Dedicating yourself to live and work abroad where every angle you look at is something totally strange involves a lot of sacrifices. Many expats are afraid of facing the strange environment in their newfound homes, perhaps fearing that they’re incompatible with the local life and cultures. This could be the reason to explain as to why in many major cities around the world you’d find certain neighborhoods nicknamed ‘Expat Quarters’ due to the high number of expats, diplomats, etc who live there.
But why should we be afraid of embracing the local life of our host countries if we go there to make our lives better? Instead of living in isolation, it would be important to find ways of assimilating into the local life. It could be learning a local language, a survival skill, trying out a local food preparation, participating in charitable activities or attending local festivities.
If you have no idea of where and how to start, find some local clubs and become a member. A good example can be joining The Rotary Club which can give you a chance to participate in local Rotary meetings and community projects. Also, inquire from your embassy representative if there’s an association of fellow expats from your country living in the same area. These normally organize monthly meetings for members to discuss the challenges that they face or organizing upcountry trips to top attractions in the country.

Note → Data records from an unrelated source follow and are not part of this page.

Calculated properties

ordered Ga0.5Al0.5P0.5Sb0.5 (Pmc21) (on the lattice of GaAlAsSb) was studied in r2SCAN (remark: without LO-TO splitting), where its ω_max(Γ) equals 398 cm^-1.
Within HSE06, lutetium stannate (Lu2Sn2O7) (C2/m) is found to have a lowest zone-center optical phonon frequency (negative if imaginary) of 83.78 cm^-1.
Nb3CrRu4 (Im-3m) was studied in PBEsol (remark: without LO-TO splitting), where its ω_max(Γ) equals 242 cm^-1.
Within HSE06, AgCu2 (P63/mmc) is found to have a mean atomic volume of 14.1 Å³/atom.
Within LDA, ordered Ga0.5Al0.5P (C2/m) is found to have a formation energy per atom of -0.30 eV/atom.
ordered Mg0.75Zn0.25S0.75Te0.25 (Pm) was studied in HSE06, where its computed direct band gap equals 2.901 eV and its hole eff. mass (directional harmonic avg.) equals 0.406 m0.
Within LDA, ordered Si0.5Ge0.25Sn0.25 (P-4m2) (remark: doubtful: the gap is so narrow that the bands may be crossed or inverted) is found to have a computed direct band gap of 0.167 eV.
ordered NbAs0.25P0.75 (C2) was studied in r2SCAN, where its average DOS within approximately ±0.2 eV of the Fermi level equals 0.107 states/eV per atom.
Within r2SCAN+D3(BJ), HfSe3 (P21/m) (+1.5% uniaxial strain along [010]) is found to have a lowest zone-center optical phonon frequency (negative if imaginary) of 48.36 cm^-1.
Lu3SnC (Pm-3m) (on the lattice of Sc3SnC) was studied in PBEsol, where its electron-phonon coupling constant λ equals 0.223 and its electron mean free path at 300 K equals 9.794 nm.
Within PBEsol, In2AlGa2P4As (Cm) is found to have a hole eff. mass (directional harmonic avg.) of 0.331 m0, a Voigt–Reuss–Hill shear modulus of 40.29 GPa, a Hill-averaged Young's modulus of 102.3 GPa, a highest Gamma-point phonon wavenumber of the calculated cell of 421.3 cm^-1, a mixing energy relative to In2Al3P4As and In2Ga3P4As in the Imm2 structure of -0.930 meV per atom and a Poisson's ratio ν_H in the Hill approximation of 0.270.
FeCoS2 (P-4m2) was studied in HSE06+D3(BJ), where its mean atomic volume equals 14.4 Å³/atom.
Within QSGW, MgO (Fm-3m) (+1.6% uniaxial strain along [110], other dimensions held) is found to have a computed direct band gap of 8.738 eV. Experiment gives unstrained MgO (NaCl type, Fm-3m) a band gap of 8.0 eV.
K2PdH2 (I4/mmm) was studied in LDA, where its mean atomic volume equals 18.6 Å³/atom.
ZrMoN (P4/nmm) (+0.5% uniaxial strain along [110]) was studied in r2SCAN, where its intrinsic resistivity at 300 K equals 19.7 μΩ·cm.
HfTiAl4 (F-43m) was studied in HSE06, where its computed VBM–CBM gap equals 0.00 eV.
Within PBEsol, Sr2Ge (Fm-3m) is found to have a formation energy per atom of -0.52 eV/atom.
Ba3Lu2O6 (I4/mmm) was studied in r2SCAN+D3(BJ)-ATM, where its mean atomic volume equals 17.8 Å³/atom.
ordered In0.25Al0.75P0.25As0.75 (Pmm2) was studied in r2SCAN+D3(BJ)-ATM (remark: without LO-TO splitting), where its ω_max(Γ) equals 425 cm^-1.
CaCu2Sn (R-3m) was studied in PBEsol, where its bulk modulus B_0 equals 55 GPa.
magnesium peroxide (MgO2) (Immm) was studied in r2SCAN (remark: without LO-TO splitting), where its ω_max(Γ) equals 951 cm^-1.
zinc silicon arsenide (ZnSiAs2) (R3m) (-1% biaxial strain in the (11-20) plane) was studied in HSE06, where its mean atomic volume equals 21.7 Å³/atom.
SrMg2As2 (P-3m1) (+4.5% uniaxial strain along [0001]) was studied in PBEsol, where its mean atomic volume equals 25.3 Å³/atom.
Zr2MoAg (P4/mmm) was studied in MACE-MPA-0 (machine-learned potential) (remark: without LO-TO splitting), where its ω_max(Γ) equals 175 cm^-1.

Computed values

Cu5Ge (R32) | r2SCAN | electrical resistivity at 300 K: 9.1 μΩ·cm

Calculated properties

Crystal, Space group, Case, Functional, Remark, Result
platinum silicide Pt2Si3, P63/mmc, -, rev-vdW-DF2, -, D(E) averaged from about 0.4 eV below to about 0.4 eV above E_F 0.270 states/eV per atom
Ga5SbAs2Se3, Pmm2, -, HSE, -, Debye temperature from elastic constants 259.2 K
Ca2Cu2Sn intermetallic, C2/c, "(010) surface, 11.2 Å film", r²SCAN, -, specific surface energy 0.86 J/m^2
hafnium telluride Hf5Te4, I4/m, "point defect Ca(Hf) (13-fold site), 1 in 15", optB88-vdW, doubtful: it includes the strain energy of another functional's geometry, substitution energy -0.47 eV
TaNbC2, P-6m2, "B substituting for C (next to 3 Nb and 2 Ta), 1 in 16", GGA-PBEsol, doubtful, substitution energy 0.55 eV
yttrium nickel antimonide YNi4Sb2, P42/mnm, "point defect v(Y)^{0}, 28-atom cell", r2SCAN+SOC, -, D(E) averaged from about 0.4 eV below to about 0.4 eV above E_F 0.831 states/eV per atom
In2Al3Sb5, I-4m2, "(100) surface, 6.7 Å film", AM05, -, electron affinity (EA) 4.54 eV
zirconium copper germanide ZrCuGe, P4/nmm, "(001) surface, 6.7 Å film", BEEF-vdW, -, D(E) averaged from about 0.2 eV below to about 0.2 eV above E_F 0.939 states/eV per atom
Ga2STe2, Imm2, "(100) surface, 12.3 Å film", HSE, -, specific surface energy 0.30 J/m^2
CuGePSe, R3m, "point defect P(Se)^{0}, 28-atom cell", optB88-vdW, -, D(E) averaged from about 0.4 eV below to about 0.4 eV above E_F 0.228 states/eV per atom
uranium copper antimonide UCuSb2, P4/nmm, "(100) surface, 6.4 Å film", optB86b-vdW+SOC, -, D(E) averaged from about 0.2 eV below to about 0.2 eV above E_F 1.665 states/eV per atom; largest on-site spin moment 1.892 Bohr magnetons; magnitude of the largest atomic orbital magnetic moment 2.804 Bohr magnetons
Ti8Al5Ga, Immm, -, SevenNet-0 (machine-learned potential), -, heat of formation -0.36 eV atom⁻¹
SnSi13, I-4m2, "neutral H interstitial, 28-atom cell, Sn-rich", SCAN, doubtful: it includes the strain energy of another functional's geometry, formation enthalpy 1.49 eV
Fe2Co4SiGe3, Pmm2, -, GGA-PBEsol, -, D(E) averaged from about 0.4 eV below to about 0.4 eV above E_F 0.834 states/eV per atom; spin polarization near E_F -29.36 %; largest on-site spin moment 2.202 Bohr magnetons; formation energy referenced to the Pmma phases of FeCo2Ge2 and FeCo2Si2 3.457 meV atom⁻¹
palladium nickel selenide Pd3NiSe4, P42/m, -, sX-LDA, "doubtful: the average over energy may be far from the value at the Fermi level itself, and can even change the other way", D(E) averaged from about 0.4 eV below to about 0.4 eV above E_F 0.105 states/eV per atom
TaMo2 intermetallic, P-3m1, "point defect v(Ta)^{0}, 36-atom cell", r²SCAN, -, D(E) averaged from about 0.4 eV below to about 0.4 eV above E_F 0.605 states/eV per atom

First-principles data

Calculations on yttrium oxytungstate (P212121) with r2SCAN yield a heat of formation of -3.31 eV per atom. Measurements on Y2WO6 (P2/c) find a formation enthalpy of -2929 kJ/mol. With r2SCAN, we obtain for LuO(OH) (Pmn21) a modulus of elasticity in shear of 67 GPa and a Young modulus of 169 GPa. With r2SCAN, we obtain for the (010) surface of Ti3O5(OH)2 (Cm) a surface energy of 0.66 J/m². With r2SCAN+rVV10, we obtain for Ag2HgSnSeS3 (Cm) a heat of formation of -0.28 eV per atom. Calculations on Cu1 Ge2 Hf2 Zn1 (P42/mmc) with r2SCAN yield a cell volume per atom of 16.3 Å3/atom. With r2SCAN, we obtain for Gd1 O4 Pa1 (Pmmn) a max. atomic moment of 6.88 μB, a saturation magnetization of 0.00 T and a ferromagnetic stabilization energy relative to the lowest competing magnetic order of -2 meV per magnetic atom. Calculations on wurtzite manganese monoxide with r2SCAN yield a calculated density of 4.58 g/cc, an E_compound − E_competing phases of 8 meV per atom and a cohesive energy E_c of 4.94 eV per atom. In experiments on MnO (Fm-3m), the density is 5.45 g/cm³ (298 K). In experiments on MnO (rock-salt, Fm-3m), the cohesive energy is 4.75 eV per atom. With r2SCAN+rVV10, we obtain for Cd1 Cu2 Ge1 O4 (I-42m) a heat of formation of -1.09 eV per atom. With r2SCAN, we obtain for In1 S6 Sm3 (Pnnm) a calculated density of 5.63 g/cc. With r2SCAN, we obtain for N3 Ti4 (I4132) a cell volume per atom of 10.8 Å3/atom. Calculations on Ba1 Hf2 S4(201) (P21/m) with r2SCAN yield a vacuum work function of 2.66 eV. Calculations on O4 P1 Sn1 (C2/c) with HSE06 yield a calculated minimum direct energy gap of 4.97 eV, a calculated E_g (with SOC) of 4.80 eV, a calculated density of 4.10 g/cc and an E_compound − E_competing phases of 21 meV per atom. With r2SCAN, against HSE06's band edges, we obtain for interstitial H (H_i) in famatinite In0.25Ga0.75As a donor ionisation energy (E_C − E_D) of 0.17 eV, an E_A − E_V of 0.82 eV, an ionisation energy of the defect's deepest level with respect to the closer band edge of 0.17 eV and a H⁺ interstitial formation energy at the valence band edge of 1.39 eV. With r2SCAN, we obtain for Nb1 O6 Rb1 Te1 (Ima2) a calculated density of 4.89 g/cc and a cohesive energy E_c of 5.00 eV per atom. With r2SCAN+rVV10, we obtain for Br31 Cu1 Zr16 (R3m) a net magnetization of 0.00 μ_B/atom. Calculations on Sc2IF5 (P4/mmm) with r2SCAN yield a bulk modulus of 75 GPa. Calculations on beta-dimolybdenum nitride(101) with r2SCAN yield a surface energy of 2.31 J/m². With r2SCAN, we obtain for Au4 Hf3 O8(11-20) (R-3m) a surface energy of 0.80 J/m². With r2SCAN, we obtain for hafnium vanadate (R-3m) a net magnetization of 0.00 μ_B/atom. Calculations on Ga2 Na1 Pt1(011) (Pnma) with r2SCAN+rVV10 yield a vacuum work function of 3.12 eV. With r2SCAN+rVV10, we obtain for Ba2 Mo1 O4 (I4/mmm) (without spin polarization) a calculated bandgap energy of 0.00 eV. With r2SCAN, we obtain for La2Ta2C3 (C2/m) a calculated density of 9.91 g/cc, a cohesive energy E_c of 7.09 eV per atom and an electronic density of states at the Fermi level N(E_F) of 0.393 per eV per atom. With r2SCAN, we obtain for the (103) surface of Ag2PbMgS4 (I-4) (remark: perhaps lowered by a distortion) a surface energy of 0.40 J/m². With r2SCAN+rVV10, we obtain for Pt9Te7 (R3m) a calculated density of 12.85 g/cc, an E_compound − E_competing phases of 99 meV per atom, a cohesive energy E_c of 4.76 eV per atom and an electronic density of states at the Fermi level N(E_F) of 0.46 per eV per atom.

As much as you are a member of your country’s foreign residents’ association, try as much as possible to make friends with the local community. Having a local friend can be very useful in gaining extensive knowledge about your neighborhood and the whole country at large. Local people know the best place to hang out in the city, the best restaurant for local dishes, the most interesting national park, the cheapest markets with low-priced items, where to get assistance when you get into trouble, where to find the bus to a certain place and the shortest route to your home.
Having an extensive knowledge of your new host country can be helpful in case you’re stuck. Instead of having to stay in gated communities all the time, try finding ample time to walk through your neighborhood (for the first time with a friend), visit a local market, go to the beach, places of worship, theaters, restaurants, museums or a local bus park. These are the best places to observe and learn how life in your newfound country moves on.
Of course, you won’t adapt in a matter of days as this will take some considerable time, to some it can even take up to a year to fit well in the society but this shouldn’t derail your efforts as you have to start assimilating as soon as you land in. Due to the rising literacy levels and the ever improving technology, the world is now becoming a global village, that is why you shouldn’t be afraid of integrating with the locals. Regularly stay in touch with your friends and relatives back home and share with them your adaptation progress to your newly found life. Remember to always tune into a local TV or radio station for updated news stories of the day so that in the case of any trouble in your area, it doesn’t catch you unaware.
Nevertheless, always keep your important personal identification and travel documents in one place. You may need to travel with them wherever you go within that country. And in case an incident happens within that, the authorities will need to verify your identity and immigration status. So put all the anxiousness aside and find ways of blending in with the local life. Living in solitude just because you’re an expat will only make matters worse, you’ll continue being a stranger until you decide to assimilate.